Disturbingly, more than 774 million of the world’s adults are unable to read. Of this number nearly two-thirds are women. It is estimated that worldwide 123 million children lack the skills to be literate.
In an effort to meet the United Nations Millennium Development Goal of 100 per cent literacy by 2015, Jamaica has been working feverishly with agencies such as Jamaica Foundation for Lifelong Learning (JFLL) to achieve this. Against this background the Alternative Secondary Transitional Education Programme (ASTEP) was designed to improve the literacy rate among Jamaican students. This two year intervention programme is aimed at rescuing those students who had failed to master the Grade Four Literacy Test (GFLT). It is rather interesting to note that the ASTEP programme has become a male initiative, since most of the students enrolled are primarily boys.  Upon closer examination of Jamaica’s literacy rate using sex disaggregated data we clearly see that males have a lower rate at 84.1 per cent when compared to females at 91 per cent. Jamaica is ranked at 118, with a literacy rate of 86.4% listed on the 2011 Human Development Report published by the United Nations. Our Caribbean neighbours of Cuba and Barbados are ranked among the top five countries. Cuba is ranked at number 2 with a literacy rate of 99.8 per cent while Barbados is fifth with a literacy rate of 99.7 per cent.

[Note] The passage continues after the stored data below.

First-principles data

Task: estimate the MACE-MPA-0 (machine-learned potential) result for GdYCuO₄ (Cmcm, no. 63).
Answer: G_Hill 60.02 GPa, VRH-averaged elastic modulus E 158.9 GPa, frequency of the highest optical mode at Γ in the computed cell 562.7 cm-1, Voigt-Reuss-Hill Poisson ratio ν_VRH 0.324, longitudinal wave speed c_L in a polycrystal 5.789 km s⁻¹ and S-wave velocity of the polycrystalline material 2.953 km s⁻¹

DFT results

r²SCAN run on interstitial F at the coincidence interface of tetragonal WSi2(110) with N-terminated TiN(111), areal solute density 1/0.71 nm⁻², commensurate 4:9 surface cells, θ = 0.2°, ε(TiN) = 1.2%, 0.4% (remark: not checked against measurements; an idealized interface, with no sites tried inside the TiN) finished: free surface segregation energy, bulk WSi2 interstitial site → WSi2 fracture surface (negative when surface-bound) = -7.79 eV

First-principles data

Calculations on Si substituting for Hf at the 180° domain wall on (100) in ferroelectric orthorhombic (Pca2_1) Hf$_{0.5}$Zr$_{0.5}$O$_{2}$ (tetragonal displacement pattern kept, in-register polar layers, alternating cation planes normal to c, defect charge state 0, fractional position (0, 0, 0) in the nonpolar parent structure, one defect for every 51 Å² of wall) with r2SCAN+rVV10 (remark: not checked against measurements; the defect partly reverses its neighbours; the wall slides freely from some places; the fixed cell favours places midway through a step; the wall is held partway through a step, so it depends on the defects' spacing) yield a defect–domain-wall binding energy (positive = attractive) of 0.369 eV.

Calculated properties

monoclinic ZnAuLi₃ in C2/c, in the unit cell of Pd₃AuZn by DFT (LDA) -> density of states within about 0.2 eV of the Fermi level 0.334 states/eV per atom
tetragonal In₂PdIr₂MnTi₂ in P4̄m2, in the unit cell of Ti₂MnIr₂PdAl₂ by DFT-r2SCAN -> density of states within about 0.2 eV of the Fermi level 0.299 states/eV per atom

While much effort and resources have been invested by successive governments over the years to improve the levels of literacy in the society a number debilitating factors are ever present and indeed threatening to erode and or slow the gains we have made over the years to eradicate illiteracy.

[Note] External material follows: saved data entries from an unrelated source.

Computed values

compound, space group, case, method, remark, result
CuWO₃F₂, No. 11, "V_{F}[0], μ_F at the F-rich limit", DFT-r2SCAN, -, defect formation energy (no ionic relaxation) 4.26 eV; change in total magnetic moment 0.9 μB
LaCuZnP₂, No. 156, "(101̄2)-oriented surface, P termination above LaCu, from the bulk band edges", DFT-HSE06, -, electron affinity χ 3.43 eV
Bi2Te3-type In₂Te₃, -, "(101̄1)-oriented surface, Te termination above In and Te", r2SCAN+rVV10, -, out-of-plane displacement of outer tellurium atoms (positive away from the slab centre) 0.35 Å
Zr₂Al₃C₄, No. 194, "(0001)-oriented surface, Al termination above C", DFT-r2SCAN, -, work function Φ 2.85 eV
monoclinic ZrO2, P21/c, La on Zr's site next to Si on Zr's site, DFT-HSE06, -, "association energy (La_{Zr}[−1] + Si_{Zr}[+1] -> (La_{Zr}–Si_{Zr})[0], isolated defects minus complex) 1.06 eV; association energy (La_{Zr}[−1] + Si_{Zr}[0] -> (La_{Zr}–Si_{Zr})[−1], isolated defects minus complex) 0.68 eV"
Cs3Pr2PmS6, C2/m, "Mg on Pr's site, in the growth that favours it most", r2SCAN+rVV10 with HSE06 band edges, further charges may be stable, formation energy in the +3 charge state with the Fermi level at the valence band maximum -0.24 eV; formation energy in the +2 charge state with the Fermi level at the valence band maximum 0.51 eV; formation energy in the +1 charge state with the Fermi level at the valence band maximum 0.86 eV; formation energy in the -1 charge state with the Fermi level at the valence band maximum 2.54 eV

The main barrier to Jamaica achieving a 100 per cent literacy level is our inability to develop and promote a reading culture. The Jamaican society is very much an oral society a feature of our African heritage. This results in a tendency for the Jamaican society to shy away from documentation. The reading process begins long before the child enters the formal education system. In fact emergent literacy begins in the womb at the point of conception. However, not many expectant mothers take the time to read to their unborn child. Clearly for some women it’s a situation of ignorance.  Interestingly there is also a gender dynamics at play in a culture of non readers. Our men in generally do not like to read. Consequently our fathers do not model reading as a positive skill for their sons. Additionally, boys who show an aptitude for Literature (reading) are oftentimes ridiculed and excluded from the hegemonic notion of masculinity. The old and archaic perception of masculinity still shapes how we view what a boy should be doing or not doing. As a result boys in particular are usually not encouraged to read. This wayward thinking is evident at the secondary level as more girls gain a passing grade in English Language and Literature in the Caribbean Secondary Education Certificate (CSEC) than do boys. 

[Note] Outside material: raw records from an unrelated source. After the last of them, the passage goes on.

Rb3Au3Bi2 (R-3m)
functional: r²SCAN+rVV10
magnetic moment per atom: 0.00 Bohr magnetons per atom

LiLaMgIrO6 (R3)
functional: r2SCAN
remark: the magnetic order is undecided
magnetic moment per atom: 0.00 Bohr magnetons per atom

BaZrSe3 (Cmc21)
functional: r²SCAN+rVV10
magnetic moment per atom: 0.00 Bohr magnetons per atom

Ba(OH)2·2H2O (Cm)
functional: r²SCAN+rVV10
magnetic moment per atom: 0.00 Bohr magnetons per atom

CsCo(CO3)2 (R-3)
functional: r2SCAN
magnetic moment per atom: 0.00 Bohr magnetons per atom

brunogeierite (iron orthogermanate)
functional: r²SCAN+rVV10
magnetic moment per atom: 1.14 Bohr magnetons per atom

RbNaNiP2 (Cmcm)
functional: r2SCAN
magnetic moment per atom: 0.00 Bohr magnetons per atom

CsScS2 (P63/mmc)
functional: r²SCAN+rVV10
magnetic moment per atom: 0.00 Bohr magnetons per atom

InAlSe3 (R3m)
functional: r²SCAN+rVV10
magnetic moment per atom: 0.00 Bohr magnetons per atom

SrAl2 (I41/amd)
functional: r2SCAN
magnetic moment per atom: 0.00 Bohr magnetons per atom

ScPtAl (Pnma)
functional: PBEsol
magnetic moment per atom: 0.00 Bohr magnetons per atom

NaCa2Cd (Fm-3m)
functional: r2SCAN
magnetic moment per atom: 0.15 Bohr magnetons per atom

RbTlAu2I4 (I422)
functional: r²SCAN+rVV10
magnetic moment per atom: 0.00 Bohr magnetons per atom

FeNi (Pnma)
functional: PBE
magnetic moment per atom: 1.65 Bohr magnetons per atom
measured: Fe0.5Ni0.5 (alloy, Fm-3m): saturation moment per atom 1.56 μB (single crystal, 300 K, disordered, volume magnetization)

normal spinel magnesium indium oxide
functional: PBE
magnetic moment per atom: 0.00 Bohr magnetons per atom

H4POBr (P1)
functional: r²SCAN+D4
magnetic moment per atom: 0.00 Bohr magnetons per atom

Na2MoO3(SeO3) (P63)
functional: r²SCAN+U
magnetic moment per atom: 0.00 Bohr magnetons per atom

SrFe2O4 (Cmcm)
functional: r²SCAN+U
magnetic moment per atom: 0.00 Bohr magnetons per atom

V2RuBeP2 (P-4m2)
functional: r²SCAN+rVV10
magnetic moment per atom: 0.00 Bohr magnetons per atom

Li4YbAs2 (R-3m)
functional: r2SCAN
remark: the magnetic order is undecided
magnetic moment per atom: 0.01 Bohr magnetons per atom

Ra2ZnAs2 (Ibam)
functional: r²SCAN+rVV10
magnetic moment per atom: 0.00 Bohr magnetons per atom

LuBr2F (P63/mmc)
functional: r²SCAN+rVV10
magnetic moment per atom: 0.00 Bohr magnetons per atom

RbAlTi2O6 (Immm)
functional: r²SCAN+rVV10
magnetic moment per atom: 0.00 Bohr magnetons per atom

ThCN (C2/m)
functional: r2SCAN
magnetic moment per atom: 0.00 Bohr magnetons per atom

ordered Ba0.5Sr0.5ZnSn (P-6m2)
functional: r2SCAN
magnetic moment per atom: 0.00 Bohr magnetons per atom

NiCrF6 (I4/m)
functional: HSE06
magnetic moment per atom: 0.50 Bohr magnetons per atom

TaTcO4Cl4 (Amm2)
functional: vdW-DF3-opt2
magnetic moment per atom: 0.00 Bohr magnetons per atom

Na3Fe2S4 (Cm)
functional: r2SCAN
magnetic moment per atom: 0.00 Bohr magnetons per atom

SrFeO4 (I41/a)
functional: r²SCAN+U
magnetic moment per atom: 0.00 Bohr magnetons per atom

K2PdSe2 (Immm)
functional: r²SCAN+rVV10
magnetic moment per atom: 0.00 Bohr magnetons per atom

FeRh2O6 (P42/mnm)
functional: r²SCAN+U
magnetic moment per atom: 0.00 Bohr magnetons per atom

InAlS3 (P61)
functional: HSEsol
magnetic moment per atom: 0.00 Bohr magnetons per atom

Secondly, there is a shortage of reading specialists at both the primary and secondary levels of the education system. The policy makers of the education system need to ensure that more males are employed as reading specialists. This will be an added benefit especially for our boys who will be then motivated and inspired by seeing men read.   
Another barrier to full literacy is the size of our classroom. There is no way one teacher of literacy can adequately address the reading needs of a class of 35 students or more. As a result students who are in need of this special help in our schools oftentimes go without the required help given our propensity to have overcrowded classrooms.  Added to this some teachers are given literacy to teach when in fact they are not reading specialists and therefore they do not have the required skills to assist their pupils adequately to the extent to which they need to be.
A significant numbers of our students have problems in the area of phonemic awareness. Too many students are unable to recognize and manipulate sounds in words.  For many students they lack the ability and skills necessary to segment words using syllabication.
The truth is many of our students who enter high school are not ready to access and manipulate the curriculum at that level; too many of our students are reading at the pre primer level.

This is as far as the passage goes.